If the CSKT Compact fails to make it through Congress, the tribal ratification, and the Montana Water Court, then pursuant to Montana statutes, all CSKT Indian reserved water right claims must be litigated at the Montana Water Court. CSKT filed thousands of claims in the event the process fails by the statutory deadline of July 1, 2015 in order to preserve their rights to litigate. If litigation must proceed, these new filings must be given treatment similar to that given all other filings. According to Montana law, they will be prima facie proof of their contents, which effectively means that the burden would fall upon those who object to the tribal claims to prove that they are incorrect. Montana’s legal standard is different than other states, such as Wyoming and Idaho, that have litigated Indian reserved water rights, and this shifting of the burden of proof gives the CSKT claims in Montana a very strong position in litigation compared to reserved water rights claims that have been litigated in other states.

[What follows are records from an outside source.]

Calculated properties

compound	symmetry	case	method	remark	result
InIrZrMg	F-43m	carbon incorporated on the indium sublattice, at the chemical potential limit most favorable to the defect	r2SCAN with HSE06 band edges	-	formation energy at the VBM for charge state +1 4.12 eV; formation energy at the VBM for charge state 0 3.81 eV; formation energy at the VBM for charge state -1 3.85 eV
AlInP₂	I-42d	indium-site vacancy, at the chemical potential limit most favorable to the defect	r2SCAN with HSE06 band edges	further charges may be stable	formation energy at the VBM for charge state -3 7.53 eV
Ga₇BN₈	Cm	antisite gallium on the nitrogen sublattice, 4b site (0.08, 0.28, 0.53), under growth conditions most favorable to the defect	r2SCAN with HSE06 band edges	further charges may be stable	formation energy at the VBM for charge state -2 10.90 eV
WMg₃N₄	Pmn2₁	nitrogen-site vacancy, 2a site, fractional coordinates 0, 0.14, 0.6, growth limit where the defect forms most readily	r2SCAN with HSE06 band edges	further charges may be stable	formation energy at the VBM for charge state +3 -0.74 eV; formation energy at the VBM for charge state +2 -1.20 eV; formation energy at the VBM for charge state +1 -0.54 eV; formation energy at the VBM for charge state 0 2.69 eV; formation energy at the VBM for charge state -1 6.54 eV; formation energy at the VBM for charge state -2 11.17 eV
AgCdInSe3	Cm	Co on In's site, in the growth that favours it most	r2SCAN+rVV10 with HSE06 band edges	-	formation energy at the VBM for charge state 0 0.95 eV; formation energy at the VBM for charge state -1 1.13 eV
rock-salt YN	Fm-3m	Si on N's site, in the growth that favours it most	r2SCAN with HSE06 band edges	further charges may be stable	formation energy at the VBM for charge state 0 4.42 eV; formation energy at the VBM for charge state -1 5.51 eV
Hg2P2Se6	C2/c	Cl on Se's site, site 8f at 0.21 0.11 0.16, in the growth that favours it most	r2SCAN+rVV10 with HSE06 band edges	-	formation energy at the VBM for charge state +1 -0.36 eV; formation energy at the VBM for charge state -1 1.92 eV
As₂Se₃	C2/m	aluminum incorporated on the arsenic sublattice, 4i, frac. coords. 0.3 0 0.86, growth conditions minimizing the defect's E_form	r2SCAN+rVV10 with HSE06 band edges	further charges may be stable	formation energy at the VBM for charge state 0 -0.03 eV
chalcopyrite BeGeP₂	-	phosphorus interstitial, at the chemical potential limit most favorable to the defect	r2SCAN with HSE06 band edges	-	formation energy at the VBM for charge state +3 3.92 eV; formation energy at the VBM for charge state +2 3.56 eV; formation energy at the VBM for charge state +1 3.00 eV; formation energy at the VBM for charge state 0 3.92 eV; formation energy at the VBM for charge state -1 4.94 eV
La3InO6	Cmc21	O vacancy, site 8b at 0.16 0.01 0.27, in the growth that favours it most	r2SCAN with HSE06 band edges	further charges may be stable	formation energy at the VBM for charge state +2 -4.27 eV; formation energy at the VBM for charge state +1 -0.82 eV; formation energy at the VBM for charge state 0 2.72 eV
La3BeAlS7	P63	Pr on La's site, in the growth that favours it most	r2SCAN with HSE06 band edges	-	formation energy at the VBM for charge state +2 0.27 eV; formation energy at the VBM for charge state +1 0.05 eV; formation energy at the VBM for charge state 0 0.06 eV
monoclinic ZnSiO₃ pyroxene	-	chlorine incorporated on the oxygen sublattice, 8f (0.12, 0.26, 0.13), growth conditions giving the lowest defect formation energy	r2SCAN with HSE06 band edges	-	formation energy at the VBM for charge state +1 -1.39 eV; formation energy at the VBM for charge state 0 3.41 eV; formation energy at the VBM for charge state -1 8.43 eV
SrZn₂As₂O₈	P2₁/c	antisite arsenic on the zinc sublattice, Wyckoff position 4e (0.43, 0.07, 0.72), at the chemical potential limit most favorable to the defect	r2SCAN with HSE06 band edges	further charges may be stable	formation energy at the VBM for charge state +1 -1.39 eV
Ca5MgTe6	C2/m	Li on Ca's site, site 2a at 0 0 0, in the growth that favours it most	r2SCAN+rVV10 with HSE06 band edges	further charges may be stable	formation energy at the VBM for charge state +1 1.55 eV; formation energy at the VBM for charge state 0 0.89 eV; formation energy at the VBM for charge state -1 1.05 eV
Na₂Te₂O₅	C2/c	carbon incorporated on the oxygen sublattice, 8f (0.15, 0.5, 0.25), growth conditions giving the lowest defect formation energy	r2SCAN with HSE06 band edges	further charges may be stable	formation energy at the VBM for charge state +4 -0.47 eV; formation energy at the VBM for charge state +3 -0.40 eV; formation energy at the VBM for charge state +2 -0.01 eV; formation energy at the VBM for charge state +1 2.71 eV; formation energy at the VBM for charge state 0 5.25 eV; formation energy at the VBM for charge state -1 8.17 eV
Y3InO6	R-3	interstitial In, in the growth that favours it most	r2SCAN with HSE06 band edges	-	formation energy at the VBM for charge state -3 17.72 eV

The Montana Water Court has recognized that “[w]hether by adjudication or by negotiation, determining the scope and extent of Indian reserved water rights has proved difficult at best.” This case discusses several of the Supreme Court decisions, stating that:
As articulated by the United States Supreme Court, the Reserved Water Rights Doctrine is vague and open-ended and has been construed both broadly and narrowly by subsequent federal and state courts. After nearly one hundred years of legislation, litigation, and policy making, there are still no bright lines clearly and consistently delineating the Doctrine. Most of the legal issues inherent in the Doctrine remain unsettled and hotly debated and are now complicated by decades of distrust and competing policies. (italics added by the author)
When the Montana Water Court approved the legislatively approved compacts of the Fort Peck and Rocky Boy Reservations in 2001 and 2002, it concluded:
All negotiations and adjudications quantifying Indian reserved water rights involve extensive and complex disputed issues of fact and law. They inherently involve competing interests in a scarce resource, the allocation of which must be determined by ambiguous, perhaps anachronistic law, evolving governmental policies, and increasingly sophisticated science–all amidst rapidly changing circumstances, within the confines of a complex adjudication process. That is precisely the incentive for negotiation and settlement of complex water right adjudications.17
Numerous commenters have recognized the benefits of negotiating Indian reserved water rights during the past 30 years. The compact process to negotiate the CSKT reserved water right claims in Montana has been far more contentious than any other that Montana has experienced but would likely pale in comparison to the massive litigation that would occur if the process fails. The water rights adjudication process in Montana has been proceeding for more than 30 thirty years and has cost nearly $90 million in state funding so far, not counting expenses by litigants including federal agencies, local governments, and individual water users. Montana water users testified that they expect to spend far more in litigation if the compact fails. The compact was supported in the legislative process by a remarkable array of water users, agricultural interests, business groups, cities and towns, and utilities, in addition to the tribes and other compact parties. The next steps ahead will determine whether the 10 years’ time and thousands of hours devoted to the negotiation process are sufficient to overcome the issues raised by compact opponents.
4 The CSKT confederation falls under the Stevens Treaty. Starting in 1905, and continuing today, the United States Supreme Court, federal courts, and several state courts have upheld the right of Stevens Treaty tribes to fish at usual and accustomed places and to hunt on open and unclaimed lands off of their reservations. More recently, some courts have recognized the right of Stevens Treaty tribes to preserve and protect those off-reservation locations, including maintaining instream flows where necessary to preserve their treaty rights.